# What you have to do
Could you reproduce the lines below from the one with "We ran r2SCAN on Ir4SbAs3Se4" through the one with "When Al3 As1"? Keep both ends and add nothing.

Items from a dataset
----------

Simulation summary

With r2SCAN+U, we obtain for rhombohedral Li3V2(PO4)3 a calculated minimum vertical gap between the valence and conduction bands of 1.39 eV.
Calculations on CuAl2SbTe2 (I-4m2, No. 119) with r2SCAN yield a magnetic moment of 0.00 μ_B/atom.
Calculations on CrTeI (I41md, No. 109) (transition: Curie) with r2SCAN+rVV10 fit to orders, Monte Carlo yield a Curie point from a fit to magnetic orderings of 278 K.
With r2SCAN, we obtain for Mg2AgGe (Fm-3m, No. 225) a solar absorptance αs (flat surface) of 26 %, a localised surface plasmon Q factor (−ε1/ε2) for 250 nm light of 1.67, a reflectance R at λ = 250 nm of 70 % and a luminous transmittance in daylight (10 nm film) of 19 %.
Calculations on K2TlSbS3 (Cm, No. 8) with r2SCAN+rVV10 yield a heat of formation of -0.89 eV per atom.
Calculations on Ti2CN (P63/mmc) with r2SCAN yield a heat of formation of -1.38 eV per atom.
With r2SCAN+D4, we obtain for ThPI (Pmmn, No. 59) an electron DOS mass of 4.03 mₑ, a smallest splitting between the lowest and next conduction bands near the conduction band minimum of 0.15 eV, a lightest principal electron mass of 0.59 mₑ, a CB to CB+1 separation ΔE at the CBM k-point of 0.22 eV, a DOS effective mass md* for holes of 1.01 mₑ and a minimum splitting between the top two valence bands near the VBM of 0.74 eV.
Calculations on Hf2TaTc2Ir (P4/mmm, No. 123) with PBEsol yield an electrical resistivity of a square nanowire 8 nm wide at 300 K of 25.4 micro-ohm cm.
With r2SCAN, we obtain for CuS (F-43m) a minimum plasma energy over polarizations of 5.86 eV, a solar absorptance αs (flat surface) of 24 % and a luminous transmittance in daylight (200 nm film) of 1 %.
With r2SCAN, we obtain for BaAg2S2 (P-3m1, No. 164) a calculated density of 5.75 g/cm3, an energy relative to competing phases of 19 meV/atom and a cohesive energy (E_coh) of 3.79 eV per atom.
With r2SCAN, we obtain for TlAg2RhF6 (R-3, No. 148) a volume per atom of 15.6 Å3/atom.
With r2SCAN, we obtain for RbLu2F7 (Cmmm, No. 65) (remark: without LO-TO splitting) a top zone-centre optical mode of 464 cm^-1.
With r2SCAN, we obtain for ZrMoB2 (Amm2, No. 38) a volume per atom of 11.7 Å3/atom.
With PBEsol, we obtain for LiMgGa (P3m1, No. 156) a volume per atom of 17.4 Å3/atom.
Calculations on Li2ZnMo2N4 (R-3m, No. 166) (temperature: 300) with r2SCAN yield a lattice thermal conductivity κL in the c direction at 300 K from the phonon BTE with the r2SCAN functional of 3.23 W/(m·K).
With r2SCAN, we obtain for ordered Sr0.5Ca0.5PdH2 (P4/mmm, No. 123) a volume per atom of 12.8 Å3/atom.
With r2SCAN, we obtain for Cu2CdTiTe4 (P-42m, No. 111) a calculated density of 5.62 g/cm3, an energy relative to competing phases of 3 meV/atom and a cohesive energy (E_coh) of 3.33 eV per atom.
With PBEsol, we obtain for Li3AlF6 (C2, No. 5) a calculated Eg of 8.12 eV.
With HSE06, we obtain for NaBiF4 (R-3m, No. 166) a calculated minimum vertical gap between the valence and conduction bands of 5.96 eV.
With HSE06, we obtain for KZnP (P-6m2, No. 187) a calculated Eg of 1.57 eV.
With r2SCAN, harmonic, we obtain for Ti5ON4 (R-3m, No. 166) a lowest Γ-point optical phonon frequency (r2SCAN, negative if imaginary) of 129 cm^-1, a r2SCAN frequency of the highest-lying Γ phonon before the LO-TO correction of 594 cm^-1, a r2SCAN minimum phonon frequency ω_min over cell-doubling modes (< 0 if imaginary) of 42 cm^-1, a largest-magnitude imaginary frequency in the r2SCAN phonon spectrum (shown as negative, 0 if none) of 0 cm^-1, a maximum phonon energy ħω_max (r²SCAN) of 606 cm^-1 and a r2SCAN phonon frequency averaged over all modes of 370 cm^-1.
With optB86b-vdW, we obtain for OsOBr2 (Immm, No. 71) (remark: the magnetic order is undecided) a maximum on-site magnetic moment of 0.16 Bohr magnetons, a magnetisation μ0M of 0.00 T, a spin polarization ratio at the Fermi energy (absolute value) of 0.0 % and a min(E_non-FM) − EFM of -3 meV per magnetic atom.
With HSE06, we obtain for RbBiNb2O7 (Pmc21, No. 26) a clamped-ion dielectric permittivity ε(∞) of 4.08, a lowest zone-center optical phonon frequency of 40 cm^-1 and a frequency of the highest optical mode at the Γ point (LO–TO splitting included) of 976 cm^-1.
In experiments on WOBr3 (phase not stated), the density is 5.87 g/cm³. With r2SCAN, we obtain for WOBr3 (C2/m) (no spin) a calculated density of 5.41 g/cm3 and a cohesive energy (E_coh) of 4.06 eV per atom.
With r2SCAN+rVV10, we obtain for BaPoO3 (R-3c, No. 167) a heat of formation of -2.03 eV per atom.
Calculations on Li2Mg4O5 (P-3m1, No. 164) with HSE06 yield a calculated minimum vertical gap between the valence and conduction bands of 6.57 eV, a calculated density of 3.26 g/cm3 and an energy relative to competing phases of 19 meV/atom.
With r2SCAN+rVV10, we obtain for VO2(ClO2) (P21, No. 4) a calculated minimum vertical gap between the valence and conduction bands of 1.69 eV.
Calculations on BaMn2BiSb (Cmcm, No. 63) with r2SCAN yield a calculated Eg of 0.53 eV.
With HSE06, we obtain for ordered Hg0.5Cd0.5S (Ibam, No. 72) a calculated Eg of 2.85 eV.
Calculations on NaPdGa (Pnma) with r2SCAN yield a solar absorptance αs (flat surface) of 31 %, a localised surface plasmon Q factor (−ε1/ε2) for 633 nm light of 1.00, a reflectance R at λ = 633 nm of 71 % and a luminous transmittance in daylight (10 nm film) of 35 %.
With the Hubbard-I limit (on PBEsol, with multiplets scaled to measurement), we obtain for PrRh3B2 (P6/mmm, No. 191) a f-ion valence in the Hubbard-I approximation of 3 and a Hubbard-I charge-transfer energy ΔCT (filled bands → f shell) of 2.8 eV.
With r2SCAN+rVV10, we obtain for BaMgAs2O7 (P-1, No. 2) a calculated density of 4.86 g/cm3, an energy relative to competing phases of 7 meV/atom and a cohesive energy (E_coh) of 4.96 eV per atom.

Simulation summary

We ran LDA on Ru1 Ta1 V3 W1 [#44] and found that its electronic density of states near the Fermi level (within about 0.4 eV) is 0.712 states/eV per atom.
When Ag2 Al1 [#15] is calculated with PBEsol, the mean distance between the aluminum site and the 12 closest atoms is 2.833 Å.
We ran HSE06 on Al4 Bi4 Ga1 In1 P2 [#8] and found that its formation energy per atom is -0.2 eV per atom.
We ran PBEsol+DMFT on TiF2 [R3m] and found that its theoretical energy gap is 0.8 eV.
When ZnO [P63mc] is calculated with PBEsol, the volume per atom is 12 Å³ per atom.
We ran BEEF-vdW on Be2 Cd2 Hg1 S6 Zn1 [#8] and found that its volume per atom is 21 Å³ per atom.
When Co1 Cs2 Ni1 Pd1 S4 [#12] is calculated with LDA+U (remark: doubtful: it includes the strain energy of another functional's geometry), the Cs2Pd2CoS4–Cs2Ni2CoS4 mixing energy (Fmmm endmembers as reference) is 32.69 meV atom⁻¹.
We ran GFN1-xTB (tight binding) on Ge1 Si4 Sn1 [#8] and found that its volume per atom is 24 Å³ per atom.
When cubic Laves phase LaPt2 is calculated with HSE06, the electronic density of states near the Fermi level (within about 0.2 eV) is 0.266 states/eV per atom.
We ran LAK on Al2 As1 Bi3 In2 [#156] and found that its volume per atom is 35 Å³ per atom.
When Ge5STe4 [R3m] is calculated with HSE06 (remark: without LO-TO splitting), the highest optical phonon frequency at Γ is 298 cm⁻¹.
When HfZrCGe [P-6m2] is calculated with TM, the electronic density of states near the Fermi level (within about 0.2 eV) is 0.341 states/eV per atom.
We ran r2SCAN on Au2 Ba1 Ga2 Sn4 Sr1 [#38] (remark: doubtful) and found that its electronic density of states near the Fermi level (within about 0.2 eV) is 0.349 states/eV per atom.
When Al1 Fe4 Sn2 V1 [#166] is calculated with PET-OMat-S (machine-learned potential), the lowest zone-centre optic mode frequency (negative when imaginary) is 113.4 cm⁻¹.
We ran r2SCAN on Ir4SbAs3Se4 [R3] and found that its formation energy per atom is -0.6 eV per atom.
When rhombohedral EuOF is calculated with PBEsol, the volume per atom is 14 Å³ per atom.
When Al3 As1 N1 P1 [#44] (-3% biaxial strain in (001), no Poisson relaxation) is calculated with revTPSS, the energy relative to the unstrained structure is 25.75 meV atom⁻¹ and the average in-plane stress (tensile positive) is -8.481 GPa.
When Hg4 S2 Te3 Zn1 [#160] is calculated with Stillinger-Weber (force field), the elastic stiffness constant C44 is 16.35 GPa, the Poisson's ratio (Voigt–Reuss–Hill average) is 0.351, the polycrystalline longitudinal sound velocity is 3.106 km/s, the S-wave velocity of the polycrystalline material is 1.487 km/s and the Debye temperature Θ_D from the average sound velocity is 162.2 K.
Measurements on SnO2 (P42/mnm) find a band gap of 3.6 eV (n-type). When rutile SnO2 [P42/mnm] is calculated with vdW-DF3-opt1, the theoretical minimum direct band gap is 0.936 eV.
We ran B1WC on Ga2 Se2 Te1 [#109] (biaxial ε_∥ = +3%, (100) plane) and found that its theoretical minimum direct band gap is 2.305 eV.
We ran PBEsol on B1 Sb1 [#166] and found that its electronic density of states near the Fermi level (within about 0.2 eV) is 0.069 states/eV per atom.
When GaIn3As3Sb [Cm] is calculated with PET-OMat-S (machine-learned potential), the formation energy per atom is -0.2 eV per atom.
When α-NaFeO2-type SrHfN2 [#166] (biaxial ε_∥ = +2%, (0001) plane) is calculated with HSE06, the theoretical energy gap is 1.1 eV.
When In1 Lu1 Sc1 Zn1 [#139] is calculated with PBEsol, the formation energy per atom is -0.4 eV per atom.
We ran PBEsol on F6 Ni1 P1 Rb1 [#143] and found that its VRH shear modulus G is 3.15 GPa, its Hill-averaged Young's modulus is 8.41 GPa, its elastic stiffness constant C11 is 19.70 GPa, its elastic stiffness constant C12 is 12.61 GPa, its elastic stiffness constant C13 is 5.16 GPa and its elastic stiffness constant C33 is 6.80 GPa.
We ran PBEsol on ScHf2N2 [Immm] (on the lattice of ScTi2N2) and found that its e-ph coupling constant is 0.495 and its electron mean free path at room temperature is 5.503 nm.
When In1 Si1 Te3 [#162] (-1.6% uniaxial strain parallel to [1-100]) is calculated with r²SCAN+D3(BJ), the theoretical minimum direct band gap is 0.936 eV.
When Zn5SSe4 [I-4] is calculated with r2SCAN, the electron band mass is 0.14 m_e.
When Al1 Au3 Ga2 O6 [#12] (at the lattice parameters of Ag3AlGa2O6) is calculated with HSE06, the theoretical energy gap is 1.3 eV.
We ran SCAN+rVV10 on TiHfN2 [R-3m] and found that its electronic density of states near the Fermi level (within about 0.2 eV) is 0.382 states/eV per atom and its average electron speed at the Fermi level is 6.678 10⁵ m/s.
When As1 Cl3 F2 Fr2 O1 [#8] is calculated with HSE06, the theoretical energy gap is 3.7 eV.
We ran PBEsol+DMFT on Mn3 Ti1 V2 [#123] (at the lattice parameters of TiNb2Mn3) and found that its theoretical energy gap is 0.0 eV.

----------

# Answer to this problem
We ran r2SCAN on Ir4SbAs3Se4 [R3] and found that its formation energy per atom is -0.6 eV per atom.
When rhombohedral EuOF is calculated with PBEsol, the volume per atom is 14 Å³ per atom.
When Al3 As1 N1 P1 [#44] (-3% biaxial strain in (001), no Poisson relaxation) is calculated with revTPSS, the energy relative to the unstrained structure is 25.75 meV atom⁻¹ and the average in-plane stress (tensile positive) is -8.481 GPa.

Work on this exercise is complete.